■ **Your objective**
Line by line, check the data for the string "formation" and state how many lines have it, nothing more.

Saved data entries
DFT results

| Compound | Symmetry | System | Theory | Remark | Result | experiment |
|---|---|---|---|---|---|---|
| rhombohedral AgHF₂ | R-3m | - | DFT (PBE) | - | computed smallest direct gap 1.536 eV | - |
| cubic NaAgO | F-43m | (1 1 0) slab, 10.1-Å-thick slab | PBE+D3(BJ) | doubtful: it includes the strain energy of another functional's geometry | surface energy 0.53 J/m2 | - |
| Ni3Al4 | C2/m | (001) surface, 4.5 Å film | vdW-DF2 | doubtful | density of states within about 0.2 eV of the Fermi level 0.569 states/eV per atom | - |
| Mn2Fe3 | - | (100) film, about 10 Å thick ({211} on the underlying cubic axes), with Co for the outermost Mn | DFT-LDA | doubtful: the cells may be in different spin or electronic states, so their differences needn't come from the stated change | work function 4.97 eV | - |
| chalcopyrite CuAlS2 | I-42d | (110) surface, 7.4 Å film | DFT-LDA | - | computed band gap 1.84 eV | bulk CuAlS2 (I-42d): band gap = 3.49 eV (300 K, optical) |
| LiAsF6 | R-3 | neutral F interstitial, 32-atom cell, from the pure elements | DFT (PBEsol) | - | formation energy 1.46 eV | - |
| rhombohedral GaAl₃PAs₃ | R3m | (11-20) slab, 6.0-Å-thick slab | PBE+D3(BJ) | - | ionization energy 5.24 eV | - |
| diamond (C) | - | - | HSE06 hybrid DFT | - | computed band gap 5.33 eV | band gap = 5.47 eV (diamond II) |
| β-Si₃N₄ | - | neutral N vacancy defect (Vac(N)) (site 2 of 2), 28-atom host supercell, Si-rich regime | PBE+D3 | doubtful: it includes the strain energy of another functional's geometry | formation energy 3.43 eV | - |
| cubic Al₄As₃P | P-43m | neutral Al on the P site (Al(P)), simulation box of 64 atoms | DFT (PBEsol) | - | computed widest gap near the Fermi level 0.390 eV; computed gap between filled and empty levels 0.000 eV | - |
| orthorhombic Hf₃WO₈ | Cmmm | (0 1 0) slab, 6.9-Å-thick slab | DFT (PBE) | - | work function 3.26 eV | - |
| orthorhombic HfZrTiGeO₈ | P222 | - | r2SCAN meta-GGA | doubtful | mean electron effective mass 2.65 m_e | - |
| YAl2N3 | P-3m1 | (10-10) surface, 10.8 Å film | r2SCAN meta-GGA | - | work function 3.73 eV | - |
| monoclinic NiPO₃ | C2/m | freestanding sheet, 1L | HSEsol | not the ground state; doubtful: the step to a band edge, which was taken from another method's bands, may not hold here | computed band gap 3.69 eV | - |
| tetragonal In₂AlSb₃ | I-4m2 | (1 0 0) slab, 6.8-Å-thick slab | DFT (PBEsol) | - | ionization energy 4.68 eV | - |
| Si6C5Ge | Pmm2 | - | DFT (PBEsol) | - | volume 11.6 Å³/atom | - |
| PdSe2 | Pa-3 | (010) surface, 9.4 Å film | DFT (PBE) | - | work function 4.65 eV | PdSe2 (puckered pentagonal layered, Pbca): work function = 4.88 eV (film, 20 layers, Kelvin probe force microscopy) |
| trigonal Ga₄TeSe₃ | P3m1 | neutral Se on the Te site (Se(Te)), simulation box of 32 atoms | PBE0@PBE | - | computed widest gap near the Fermi level 1.813 eV; computed gap between filled and empty levels 1.813 eV | - |
| InAl4N5 | R3m | - | DFT (PBEsol) | - | lattice constant a 3.173 Å; lattice constant c 39.28 Å | - |
| tetragonal VCr₂O₆ | P4₂/mnm | - | rSCAN | - | net magnetic moment 0.56 μB/atom | - |
| orthorhombic Mn₂Co₂AlIn₃ | Fmmm | - | DFT (PBE) | - | formation energy 0.15 eV/atom | - |
| triclinic SnGeSi₂O₈ | P-1 | - | SCAN | - | mean electron effective mass 0.33 m_e | - |
| NaAlSi | P4/nmm | neutral H interstitial, under +0.75% of biaxial strain in the (001) plane, 24-atom cell, from the pure elements | DFT (PBEsol) | - | formation energy 0.43 eV | - |
| orthorhombic CoNiSi₂ | Pmn2₁ | (1 0 0) slab, 6.3-Å-thick slab | DFT-LDA | - | density of states within about 0.2 eV of the Fermi level 0.511 states/eV per atom | - |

■ **Worked solution**
4